Structural strategy for advancing nonlinear optical effects in 1D-[MX2]∞ chains: internal distortion and atomic types

Abstract

This work aimed to alleviate the limitations of existing mid-infrared nonlinear-optics (MIR-NLO) crystals by conducting theoretical research on 1D-[MX₂]_∞ (1D = one-dimensional; M = metallic element; X = anionic element) structures in relation to NLO. An analysis was conducted on the electronic structure and optical properties of six selenides (BaZnGeSe₄, K_xBa_1−x/2Ga₂Se₄, K_xBa_1−x/2Ga_yIn_2−ySe₄, K_xBa_1−x/2In₂Se₄, BaZnSiSe₄, SrZnSiSe₄) and three arsenides (Cs₂SnAs₂, Rb₂SnAs₂, K₂SnAs₂) using first principles.

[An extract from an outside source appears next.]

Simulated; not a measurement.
{"material": "amorphous N₄₇Mo₃₆Si₁₇", "nominal_atomic_percent": {"Mo": 36.0, "N": 47.0, "Si": 17.0}, "how_its_cells_were_made": "The learned potential PET-MAD-S 1.6 cooled 6 melts of about 100 atoms (starting temperature 2600 to 3000 K) at 57 to 67 K/ps, with its pressure corrected to DFT's, to 45% of their starting temperature, and then to 300 K in a few ps. VASP, in r²SCAN at one k-point, without spin, then relaxed each glass's atoms and volume at 0 K. Springs keep nitrogen atoms from pairing while a cell is hot, so a real melt might lose that nitrogen as gas. So fast a quench leaves more disorder than a real glass has, and the composition may really crystallise or unmix. A quench can leave far fewer Si–N bonds than a sputtered film has.", "cells": 5, "density": {"method": "The volume that VASP's r²SCAN gave after the learned potential's quench.", "known_error": "Against 31 measured amorphous metals it was 3% high on average, and its root-mean-square error in a change was 9%.", "g_per_cm3": 6.5}, "resistivity": {"method": "Calculated by the Kubo–Greenwood formula, in r²SCAN without spin, by our plane-wave PAW DFT code, at 500 eV on a shifted 3×3×3 mesh. The formula's delta function is broadened to a half-width of 0.1 eV at 1/e of its height. The cells' conductivities are averaged over the axes and then over the cells. The structure is VASP's relaxed one, with no thermal motion, so the temperature enters only by the Fermi function. Spin–orbit coupling, localisation beyond the cell, and a real sample's impurities, voids and surfaces are left out.", "known_error": "Our check covered only alloys that are at least half metal, which this isn't. One paper's six films of Ta, W or Mo, with over half Si and N, came out at 0.4 to 1.1 of their measured values.", "numerical_tests": "In tests on other cells, a 4×4×4 mesh moved seven resistivities by −2 to +7%. In PBEsol, 200 atoms moved three glasses' by about 1%, and raised a better conductor's by 19%. Our own sum on VASP's matrix elements agreed within 3% in three cells, in r²SCAN and PBEsol.", "cautions": ["Some of these results are doubtful; see the notes after them."], "at_300_k_microohm_cm": 532.0, "its_standard_error_over_the_cells": 10.0, "by_cell_microohm_cm": {"1": 509.0, "2": 570.0, "3": 503.0, "4": 547.0, "5": 538.0}, "at_other_broadenings_microohm_cm": {"0.05 eV": 630.0, "0.2 eV": 481.0, "0.4 eV": 415.0}, "notes_on_the_results": {"cautions": ["In cells 1, 2, 3 and 5, the program found no broadening at which the conductivity is level at 300 K."]}}, "thermal_conductivity": {"method": "The electrons' part is from the same Kubo–Greenwood sums, in r²SCAN without spin, by our plane-wave PAW DFT code. The vibrations' part is by the harmonic theory of Allen and Feldman, in r²SCAN without spin, by our plane-wave PAW DFT code. That relaxed the atoms of cells 1 and 2 again, and found the force constants by perturbation theory, at 500 eV and Γ with the levels smeared by 0.2 eV. They were interpolated to 4×4×4 wavevectors, and the theory's delta function was given a standard deviation of 1.2 to 1.3 meV. The structure is frozen at every temperature. Anharmonicity and the long free paths of sound waves are left out.", "known_error": "It failed our check on 17 totals from laboratories, with a root-mean-square error of the logarithm of 44%, against 42% for a guess from one resistivity for all. Without one paper's three Fe–Sn films, whose values are indirect, those are 27 and 39%. No alloy so poor in metal was among them. The electrons' part has the resistivity's error. In five non-magnetic glasses the vibrations' part was 0.4 to 0.8 of what the measured total leaves after the Wiedemann–Franz law. Only room temperature was compared.", "total_at_300_k_w_per_m_k": 2.0, "electrons_part_at_300_k_w_per_m_k": 1.36, "their_lorenz_number_v2_per_k2": 2.41e-08, "vibrations_part_at_300_k_w_per_m_k": 0.64, "total_by_temperature_w_per_m_k": {"100 K": 0.839, "150 K": 1.18, "200 K": 1.47, "250 K": 1.74, "300 K": 2.0, "400 K": 2.5, "500 K": 3.02, "600 K": 3.56}}, "thermopower": {"method": "The same Kubo–Greenwood sums, in r²SCAN without spin, by our plane-wave PAW DFT code.", "known_error": "It isn't converged in the mesh or the broadening, and halving or doubling that flipped its sign in about a third of 270 alloys. In three papers' nine glasses, eight of them based on Ca or Ga, its sign was right, and its root-mean-square error was 4 µV/K, against 6 for guessing zero. It didn't follow their changes with composition.", "at_300_k_microvolt_per_k": -4.1, "its_standard_error_over_the_cells": 4.0, "at_other_broadenings_microvolt_per_k": {"0.05 eV": -5.7, "0.2 eV": -2.0}}, "density_of_states": {"method": "Our sums over the same levels, in r²SCAN without spin, by our plane-wave PAW DFT code, each broadened by exp(−x²/s²) with s = 0.15 eV, and counting both spins.", "known_error": "It wasn't checked against measurements. A measured Sommerfeld coefficient is larger than the bare one, by the electrons' coupling to vibrations and spins.", "at_the_fermi_level_per_ev_and_atom": 0.29, "bare_sommerfeld_coefficient_mj_per_k2_and_mole_of_atoms": 0.69, "by_depth_below_the_fermi_level_per_ev_and_atom": {"0.5 eV": 0.36, "1 eV": 0.41, "1.5 eV": 0.44, "2 eV": 0.48, "2.5 eV": 0.47, "3 eV": 0.44, "3.5 eV": 0.47, "4 eV": 0.54, "4.5 eV": 0.58, "5 eV": 0.58, "5.5 eV": 0.58, "6 eV": 0.59, "6.5 eV": 0.58, "7 eV": 0.55, "7.5 eV": 0.45, "8 eV": 0.27}}, "thermodynamics": {"method": "Our harmonic sums over the modes of cells 1 and 2, in r²SCAN without spin, by our plane-wave PAW DFT code, at constant volume and with no part for electrons or spins.", "known_error": "They weren't checked against measurements. They leave out anharmonicity, expansion, the glass transition and the configurational entropy.", "heat_capacity_j_per_g_k": {"100 K": 0.146, "150 K": 0.229, "200 K": 0.295, "250 K": 0.347, "300 K": 0.386, "400 K": 0.438, "500 K": 0.47, "600 K": 0.49}, "vibrational_entropy_at_300_k_j_per_k_and_mole_of_atoms": 17.1, "zero_point_energy_mev_per_atom": 77.9}, "notes_on_the_results": {"remarks": ["One melt gave no relaxation. The relaxation stalled."]}, "run_times": ["r²SCAN ground state and Kubo–Greenwood sums in our DFT code, 5 runs (98 to 102 atoms): 77 to 130 s each on 16 vCPUs (AMD EPYC).", "r²SCAN relaxation, perturbation theory and Allen–Feldman sums in our DFT code, 2 runs (98 to 102 atoms): 298 to 328 s each on 16 vCPUs (AMD EPYC)."]}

Afterwards, the inherent characteristics of these 1D-[MX₂]_∞ chains were further examined. The calculation results suggest that the presence of internal distortion (non-centrosymmetric) and high electronegativity in M elements can greatly enhance the NLO capability of 1D-[MX₂]_∞ structures. Furthermore, the first-ever prediction of K₂SnAs₂'s NLO ability has been made. Ultimately, the establishment of a theoretical structure (K₂BaSn₂As₄) provides guidance for the subsequent creation of high-performance MIR-NLO crystals.